Reproduce each line of the material precisely.

----------------

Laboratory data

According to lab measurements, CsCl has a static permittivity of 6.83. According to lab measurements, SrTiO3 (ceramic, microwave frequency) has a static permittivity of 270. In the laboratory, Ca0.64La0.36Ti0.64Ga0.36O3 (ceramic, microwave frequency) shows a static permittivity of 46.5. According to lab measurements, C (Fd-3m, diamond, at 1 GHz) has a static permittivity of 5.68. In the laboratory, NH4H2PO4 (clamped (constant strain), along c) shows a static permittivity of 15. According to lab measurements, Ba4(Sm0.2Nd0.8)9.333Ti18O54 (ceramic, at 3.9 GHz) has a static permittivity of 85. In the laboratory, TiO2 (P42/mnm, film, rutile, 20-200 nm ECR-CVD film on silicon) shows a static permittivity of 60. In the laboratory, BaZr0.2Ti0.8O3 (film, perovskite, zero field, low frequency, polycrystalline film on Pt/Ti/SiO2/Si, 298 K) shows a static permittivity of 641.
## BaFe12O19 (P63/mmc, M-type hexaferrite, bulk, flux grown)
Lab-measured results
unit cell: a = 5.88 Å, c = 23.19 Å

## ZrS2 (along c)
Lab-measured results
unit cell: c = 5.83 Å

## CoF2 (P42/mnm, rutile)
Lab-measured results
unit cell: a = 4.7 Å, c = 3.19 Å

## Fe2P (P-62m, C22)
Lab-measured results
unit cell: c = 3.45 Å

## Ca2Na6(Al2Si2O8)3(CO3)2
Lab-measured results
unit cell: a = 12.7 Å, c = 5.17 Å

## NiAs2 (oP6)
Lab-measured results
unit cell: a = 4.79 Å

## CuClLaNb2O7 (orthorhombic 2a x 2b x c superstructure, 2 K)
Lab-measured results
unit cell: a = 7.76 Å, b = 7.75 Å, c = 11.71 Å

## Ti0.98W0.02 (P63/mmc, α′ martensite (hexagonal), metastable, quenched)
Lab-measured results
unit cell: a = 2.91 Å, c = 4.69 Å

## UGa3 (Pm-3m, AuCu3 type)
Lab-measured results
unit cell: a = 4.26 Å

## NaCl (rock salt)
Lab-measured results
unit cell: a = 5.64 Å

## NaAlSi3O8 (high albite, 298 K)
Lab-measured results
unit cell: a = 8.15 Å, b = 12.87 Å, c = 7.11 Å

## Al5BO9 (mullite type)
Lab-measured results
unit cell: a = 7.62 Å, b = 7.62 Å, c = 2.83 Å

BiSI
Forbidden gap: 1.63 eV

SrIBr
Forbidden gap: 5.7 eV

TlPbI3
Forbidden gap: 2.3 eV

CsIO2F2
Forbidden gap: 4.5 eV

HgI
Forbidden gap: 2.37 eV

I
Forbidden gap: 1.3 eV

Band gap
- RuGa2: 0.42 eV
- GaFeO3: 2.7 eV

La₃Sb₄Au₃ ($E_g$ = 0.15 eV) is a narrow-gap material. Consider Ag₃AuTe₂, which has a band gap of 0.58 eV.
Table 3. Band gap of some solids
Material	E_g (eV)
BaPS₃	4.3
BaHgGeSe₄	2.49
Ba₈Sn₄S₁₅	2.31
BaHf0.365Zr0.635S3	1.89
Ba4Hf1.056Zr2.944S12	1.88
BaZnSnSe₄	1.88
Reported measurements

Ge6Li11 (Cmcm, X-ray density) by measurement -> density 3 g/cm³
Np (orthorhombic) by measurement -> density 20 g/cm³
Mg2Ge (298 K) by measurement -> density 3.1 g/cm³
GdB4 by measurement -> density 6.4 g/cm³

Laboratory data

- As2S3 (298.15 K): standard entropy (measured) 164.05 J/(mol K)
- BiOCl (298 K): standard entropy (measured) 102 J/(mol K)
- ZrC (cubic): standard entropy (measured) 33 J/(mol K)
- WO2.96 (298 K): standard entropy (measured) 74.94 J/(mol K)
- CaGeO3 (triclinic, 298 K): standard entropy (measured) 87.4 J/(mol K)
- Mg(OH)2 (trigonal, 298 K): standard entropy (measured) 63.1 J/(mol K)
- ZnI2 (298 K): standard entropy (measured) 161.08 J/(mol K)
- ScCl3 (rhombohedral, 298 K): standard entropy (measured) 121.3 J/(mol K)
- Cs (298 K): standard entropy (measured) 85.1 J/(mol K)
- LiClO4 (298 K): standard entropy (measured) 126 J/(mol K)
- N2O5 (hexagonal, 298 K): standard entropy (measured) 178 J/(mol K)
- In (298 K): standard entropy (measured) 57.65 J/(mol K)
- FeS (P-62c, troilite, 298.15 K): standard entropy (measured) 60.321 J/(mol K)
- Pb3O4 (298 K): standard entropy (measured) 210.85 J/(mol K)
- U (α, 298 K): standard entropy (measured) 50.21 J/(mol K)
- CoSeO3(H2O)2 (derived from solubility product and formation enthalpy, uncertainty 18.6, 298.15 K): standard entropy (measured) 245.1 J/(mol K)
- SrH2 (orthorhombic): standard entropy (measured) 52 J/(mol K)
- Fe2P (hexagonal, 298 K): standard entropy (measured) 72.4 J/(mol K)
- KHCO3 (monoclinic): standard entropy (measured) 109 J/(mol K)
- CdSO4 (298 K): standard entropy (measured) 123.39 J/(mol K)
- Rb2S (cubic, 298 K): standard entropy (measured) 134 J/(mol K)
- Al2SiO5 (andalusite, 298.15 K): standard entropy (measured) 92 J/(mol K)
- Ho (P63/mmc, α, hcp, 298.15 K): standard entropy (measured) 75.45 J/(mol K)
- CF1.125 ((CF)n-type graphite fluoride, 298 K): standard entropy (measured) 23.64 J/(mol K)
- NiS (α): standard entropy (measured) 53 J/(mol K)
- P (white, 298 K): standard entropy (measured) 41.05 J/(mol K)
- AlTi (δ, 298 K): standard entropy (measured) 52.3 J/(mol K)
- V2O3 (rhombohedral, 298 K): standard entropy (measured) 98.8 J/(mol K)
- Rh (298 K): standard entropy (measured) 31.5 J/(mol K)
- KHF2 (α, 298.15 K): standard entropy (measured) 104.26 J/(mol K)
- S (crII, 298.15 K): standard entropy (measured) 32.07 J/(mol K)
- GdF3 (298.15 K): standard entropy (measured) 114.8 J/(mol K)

----------------

> [Solution to the exercise]:
Laboratory data

According to lab measurements, CsCl has a static permittivity of 6.83. According to lab measurements, SrTiO3 (ceramic, microwave frequency) has a static permittivity of 270. In the laboratory, Ca0.64La0.36Ti0.64Ga0.36O3 (ceramic, microwave frequency) shows a static permittivity of 46.5. According to lab measurements, C (Fd-3m, diamond, at 1 GHz) has a static permittivity of 5.68. In the laboratory, NH4H2PO4 (clamped (constant strain), along c) shows a static permittivity of 15. According to lab measurements, Ba4(Sm0.2Nd0.8)9.333Ti18O54 (ceramic, at 3.9 GHz) has a static permittivity of 85. In the laboratory, TiO2 (P42/mnm, film, rutile, 20-200 nm ECR-CVD film on silicon) shows a static permittivity of 60. In the laboratory, BaZr0.2Ti0.8O3 (film, perovskite, zero field, low frequency, polycrystalline film on Pt/Ti/SiO2/Si, 298 K) shows a static permittivity of 641.
## BaFe12O19 (P63/mmc, M-type hexaferrite, bulk, flux grown)
Lab-measured results
unit cell: a = 5.88 Å, c = 23.19 Å

## ZrS2 (along c)
Lab-measured results
unit cell: c = 5.83 Å

## CoF2 (P42/mnm, rutile)
Lab-measured results
unit cell: a = 4.7 Å, c = 3.19 Å

## Fe2P (P-62m, C22)
Lab-measured results
unit cell: c = 3.45 Å

## Ca2Na6(Al2Si2O8)3(CO3)2
Lab-measured results
unit cell: a = 12.7 Å, c = 5.17 Å

## NiAs2 (oP6)
Lab-measured results
unit cell: a = 4.79 Å

## CuClLaNb2O7 (orthorhombic 2a x 2b x c superstructure, 2 K)
Lab-measured results
unit cell: a = 7.76 Å, b = 7.75 Å, c = 11.71 Å

## Ti0.98W0.02 (P63/mmc, α′ martensite (hexagonal), metastable, quenched)
Lab-measured results
unit cell: a = 2.91 Å, c = 4.69 Å

## UGa3 (Pm-3m, AuCu3 type)
Lab-measured results
unit cell: a = 4.26 Å

## NaCl (rock salt)
Lab-measured results
unit cell: a = 5.64 Å

## NaAlSi3O8 (high albite, 298 K)
Lab-measured results
unit cell: a = 8.15 Å, b = 12.87 Å, c = 7.11 Å

## Al5BO9 (mullite type)
Lab-measured results
unit cell: a = 7.62 Å, b = 7.62 Å, c = 2.83 Å

BiSI
Forbidden gap: 1.63 eV

SrIBr
Forbidden gap: 5.7 eV

TlPbI3
Forbidden gap: 2.3 eV

CsIO2F2
Forbidden gap: 4.5 eV

HgI
Forbidden gap: 2.37 eV

I
Forbidden gap: 1.3 eV

Band gap
- RuGa2: 0.42 eV
- GaFeO3: 2.7 eV

La₃Sb₄Au₃ ($E_g$ = 0.15 eV) is a narrow-gap material. Consider Ag₃AuTe₂, which has a band gap of 0.58 eV.
Table 3. Band gap of some solids
Material	E_g (eV)
BaPS₃	4.3
BaHgGeSe₄	2.49
Ba₈Sn₄S₁₅	2.31
BaHf0.365Zr0.635S3	1.89
Ba4Hf1.056Zr2.944S12	1.88
BaZnSnSe₄	1.88
Reported measurements

Ge6Li11 (Cmcm, X-ray density) by measurement -> density 3 g/cm³
Np (orthorhombic) by measurement -> density 20 g/cm³
Mg2Ge (298 K) by measurement -> density 3.1 g/cm³
GdB4 by measurement -> density 6.4 g/cm³

Laboratory data

- As2S3 (298.15 K): standard entropy (measured) 164.05 J/(mol K)
- BiOCl (298 K): standard entropy (measured) 102 J/(mol K)
- ZrC (cubic): standard entropy (measured) 33 J/(mol K)
- WO2.96 (298 K): standard entropy (measured) 74.94 J/(mol K)
- CaGeO3 (triclinic, 298 K): standard entropy (measured) 87.4 J/(mol K)
- Mg(OH)2 (trigonal, 298 K): standard entropy (measured) 63.1 J/(mol K)
- ZnI2 (298 K): standard entropy (measured) 161.08 J/(mol K)
- ScCl3 (rhombohedral, 298 K): standard entropy (measured) 121.3 J/(mol K)
- Cs (298 K): standard entropy (measured) 85.1 J/(mol K)
- LiClO4 (298 K): standard entropy (measured) 126 J/(mol K)
- N2O5 (hexagonal, 298 K): standard entropy (measured) 178 J/(mol K)
- In (298 K): standard entropy (measured) 57.65 J/(mol K)
- FeS (P-62c, troilite, 298.15 K): standard entropy (measured) 60.321 J/(mol K)
- Pb3O4 (298 K): standard entropy (measured) 210.85 J/(mol K)
- U (α, 298 K): standard entropy (measured) 50.21 J/(mol K)
- CoSeO3(H2O)2 (derived from solubility product and formation enthalpy, uncertainty 18.6, 298.15 K): standard entropy (measured) 245.1 J/(mol K)
- SrH2 (orthorhombic): standard entropy (measured) 52 J/(mol K)
- Fe2P (hexagonal, 298 K): standard entropy (measured) 72.4 J/(mol K)
- KHCO3 (monoclinic): standard entropy (measured) 109 J/(mol K)
- CdSO4 (298 K): standard entropy (measured) 123.39 J/(mol K)
- Rb2S (cubic, 298 K): standard entropy (measured) 134 J/(mol K)
- Al2SiO5 (andalusite, 298.15 K): standard entropy (measured) 92 J/(mol K)
- Ho (P63/mmc, α, hcp, 298.15 K): standard entropy (measured) 75.45 J/(mol K)
- CF1.125 ((CF)n-type graphite fluoride, 298 K): standard entropy (measured) 23.64 J/(mol K)
- NiS (α): standard entropy (measured) 53 J/(mol K)
- P (white, 298 K): standard entropy (measured) 41.05 J/(mol K)
- AlTi (δ, 298 K): standard entropy (measured) 52.3 J/(mol K)
- V2O3 (rhombohedral, 298 K): standard entropy (measured) 98.8 J/(mol K)
- Rh (298 K): standard entropy (measured) 31.5 J/(mol K)
- KHF2 (α, 298.15 K): standard entropy (measured) 104.26 J/(mol K)
- S (crII, 298.15 K): standard entropy (measured) 32.07 J/(mol K)
- GdF3 (298.15 K): standard entropy (measured) 114.8 J/(mol K)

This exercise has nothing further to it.